Task statement:
Answer these questions from the text on the Vale dam disaster below:
1. What have Brazilian environmental officials told the Pataxo Indians living along the river?
2. By what percentage did Vale's share prices drop in Sao Paulo on Monday?
3. How many people did the 2015 dam rupture near Mariana kill?

Selected passage:
The banks of the Paraopeda River, which turned from its normal green to dark brown after the dam disaster, have been lined with trash and dead fish. The Pataxo Indians living alongside the river have been told by Brazilian environmental officials not to use the water.

"We used the river to take baths, to fish, to water our plants and now we can't do any of that," said Hayo, the village chief, who goes by one name. "We can't even water our plants because they say it damages the soil."

The World Wildlife Foundation, an environmental group, also said that a forest area "equivalent to 125 (American) football fields" had been lost, and it was still too early to know the full ecological scope of the dam collapse.

Another Vale dam

The disaster caused Vale's share prices to drop 24 percent in Sao Paulo on Monday, though the company did experience a 2 percent resurgence on Tuesday. Brazilian media has also speculated that Vale's top executives might be replaced. 

On Monday, a presidential task force contemplated forcing out Vale's management, but senior officials pushed back on the idea on Tuesday. However, authorities have ordered that $3 billion (€2.62 billion) in Vale assets be frozen to pay for fines, compensation and employee salaries to families of the victims. 

Luciano Siani, Vale's chief financial officer, said the company was doing all it could, including offering money to mourners, extra tax payments to local government, and major investments to make its dams safer. 

Friday's dam disaster occurred roughly three years after a similar rupture of a dam that Vale co-owned with Anglo-Australian giant BHP Billiton. The 2015 rupture, which took place about 125 kilometers (78 miles) east of Brumadinho near a town called Mariana, killed 19 people in what was considered the worst environmental catastrophe ever in Brazil.

Information:
Simulation summary

Task: estimate the DFT-LDA result for a two-dimensional crystal of GeSb₂S₄ (double layer, interlayer rotation 180°, S at the Sb top site).
Answer: N(E) within ~0.2 eV of EF 0.129 states/eV per atom

Task: estimate the rVV10 result for a two-dimensional crystal of GeGaSbTe₄ (bilayer, 0° twist, Te atop Sb) (remark: doubtful).
Answer: N(E) within ~0.2 eV of EF 0.690 states/eV per atom and binding energy per unit area between the two layers 0.482 J m⁻²

Q: What does optB88-vdW give for a two-dimensional crystal of HfSeTe (bilayer, 0° twist, Te atop Se)?
A: The N(E) within ~0.2 eV of EF is 0.209 states/eV per atom.

Task: estimate the PBE+D3(BJ) result for a two-dimensional crystal of Cr₂S₂Se (double layer, interlayer rotation 180°, S at the Cr top site).
Answer: N(E) within ~0.2 eV of EF 0.670 states/eV per atom, spin polarization near the Fermi level 14.57 % and largest local spin magnetic moment μ_spin 2.272 μB

Q: What does r2SCAN+rVV10 give for a two-dimensional crystal of TaS₂ (bilayer, 180° twist, S on top of S)?
A: The N(E) within ~0.2 eV of EF is 0.504 states/eV per atom.

Task: estimate the optB88-vdW result for a two-dimensional crystal of Tl₂PbGeTe₂ (double layer, interlayer rotation 180°, Te at the Tl top site).
Answer: N(E) within ~0.2 eV of EF 0.128 states/eV per atom and binding energy per unit area between the two layers 0.332 J m⁻²

Q: What does LDA (VWN) give for a two-dimensional crystal of SnSeTe (bilayer, 0° twist, Te atop Se)?
A: The N(E) within ~0.2 eV of EF is 0.439 states/eV per atom.

Task: estimate the DFT-LDA result for a sheet of NbS2 (two layers, parallel, S over S).
Answer: N(E) within ~0.2 eV of EF 0.833 states/eV per atom

Q: What does DFT-LDA give for a two-dimensional crystal of VS₂ (bilayer, 180° twist, S on top of S)?
A: The N(E) within ~0.2 eV of EF is 0.866 states/eV per atom, the spin polarization near the Fermi level is -10.97 % and the largest local spin magnetic moment μ_spin is 0.392 μB.

Q: What does PBE+D3(BJ) give for a sheet of NbSSe (two layers, turned 180°, Se over a hollow)?
A: The N(E) within ~0.2 eV of EF is 0.875 states/eV per atom and the binding energy per unit area between the two layers is 0.595 J m⁻².

Task: estimate the PBE+D3(BJ) result for a two-dimensional crystal of PtClBr (bilayer, 0° twist, Br atop Cl).
Answer: N(E) within ~0.2 eV of EF 2.010 states/eV per atom and binding energy per unit area between the two layers 0.235 J m⁻²

Task: estimate the DFT (PBE) result for a two-dimensional crystal of HfSTe (double layer, interlayer rotation 180°, S at the Hf top site).
Answer: N(E) within ~0.2 eV of EF 0.292 states/eV per atom

Q: What does PBE+D3(BJ) give for a two-dimensional crystal of Al₂GeI₂ (bilayer, 0° twist, I atop Ge)?
A: The N(E) within ~0.2 eV of EF is 0.213 states/eV per atom and the binding energy per unit area between the two layers is 0.273 J m⁻².

Q: What does SCAN give for a two-dimensional crystal of Ti₂Te₂P (bilayer, 180° twist, Te on top of Te)?
A: The N(E) within ~0.2 eV of EF is 0.406 states/eV per atom.

Q: What does PBE+D3(BJ) give for a two-dimensional crystal of CoO₂ (bilayer, 180° twist, O on top of O)?
A: The N(E) within ~0.2 eV of EF is 0.745 states/eV per atom, the spin polarization near the Fermi level is -77.19 %, the largest local spin magnetic moment μ_spin is 0.744 μB and the binding energy per unit area between the two layers is 0.236 J m⁻².

Task: estimate the revPBE+D3(BJ) result for a sheet of B2S2Te (two layers, turned 180°, S over S).
Answer: N(E) within ~0.2 eV of EF 0.283 states/eV per atom

Task: estimate the DFT-LDA result for a two-dimensional crystal of FeBr₂ (180°-twisted bilayer with Br directly above non-interfacial Br).
Answer: N(E) within ~0.2 eV of EF 0.874 states/eV per atom, spin polarization near the Fermi level -99.99 %, largest local spin magnetic moment μ_spin 3.479 μB and binding energy per unit area between the two layers 0.167 J m⁻²

Task: estimate the DFT-LDA result for a sheet of TaSe2 (two layers, parallel, Se over Se).
Answer: N(E) within ~0.2 eV of EF 0.818 states/eV per atom

Q: What does DFT-LDA give for a two-dimensional crystal of GaSb (double layer, interlayer rotation 180°, Sb at the Ga top site)?
A: The N(E) within ~0.2 eV of EF is 0.404 states/eV per atom and the binding energy per unit area between the two layers is 0.326 J m⁻².

Task: estimate the DFT-LDA result for a two-dimensional crystal of TiS₂ (bilayer, 0° twist, S atop Ti).
Answer: N(E) within ~0.2 eV of EF 0.170 states/eV per atom

Task: estimate the rSCAN result for a two-dimensional crystal of GeBiSbSe₄ (2L, θ = 0°, Se aligned over a deeper Se atom).
Answer: N(E) within ~0.2 eV of EF 0.051 states/eV per atom

Q: What does rev-vdW-DF2 give for a two-dimensional crystal of IrO₂ (180°-twisted bilayer with O directly above non-interfacial O)?
A: The N(E) within ~0.2 eV of EF is 0.875 states/eV per atom and the binding energy per unit area between the two layers is 0.331 J m⁻².

Task: estimate the DFT (PBEsol) result for a two-dimensional crystal of ZrCl (double layer, interlayer rotation 180°, Cl at the Zr top site) (remark: doubtful).
Answer: N(E) within ~0.2 eV of EF 0.250 states/eV per atom

Task: estimate the PBE+D3 result for a two-dimensional crystal of BiInPBr (double layer, interlayer rotation 180°, Bi at the P top site) (remark: doubtful).
Answer: N(E) within ~0.2 eV of EF 0.204 states/eV per atom

Task: estimate the revPBE result for a two-dimensional crystal of VSSe (bilayer, 0° twist, Se atop S).
Answer: N(E) within ~0.2 eV of EF 0.493 states/eV per atom, spin polarization near the Fermi level -2.26 % and largest local spin magnetic moment μ_spin 0.765 μB

Q: What does DFT-LDA give for a two-dimensional crystal of SiTe₂ (double layer, interlayer rotation 180°, Te at the Si top site)?
A: The N(E) within ~0.2 eV of EF is 0.449 states/eV per atom.

Q: What does PBE+D3(BJ) give for a two-dimensional crystal of Pt₃Se₄Te₂ (bilayer, 0° twist, Se atop Pt) (remark: doubtful)?
A: The N(E) within ~0.2 eV of EF is 0.268 states/eV per atom.

Task: estimate the DFT (PBE) result for a two-dimensional crystal of TiSe₂.
Answer: N(E) within ~0.2 eV of EF 0.306 states/eV per atom

Q: What does vdW-DF-cx give for a two-dimensional crystal of Al₂ZnS₄ (bilayer, 0° twist, S atop Al)?
A: The N(E) within ~0.2 eV of EF is 0.103 states/eV per atom.

Task: estimate the DFT-LDA result for a two-dimensional crystal of VTe₂ (bilayer, 180° twist, Te on top of Te).
Answer: N(E) within ~0.2 eV of EF 0.890 states/eV per atom, spin polarization near the Fermi level -4.35 % and largest local spin magnetic moment μ_spin 0.130 μB

Task: estimate the rev-vdW-DF2 result for a sheet of NbSe2 (two layers, turned 180°, Se over a hollow).
Answer: N(E) within ~0.2 eV of EF 0.907 states/eV per atom and binding energy per unit area between the two layers 0.416 J m⁻²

Problem solution:
1. Not to use the water.
2. 24 percent.
3. 19 people.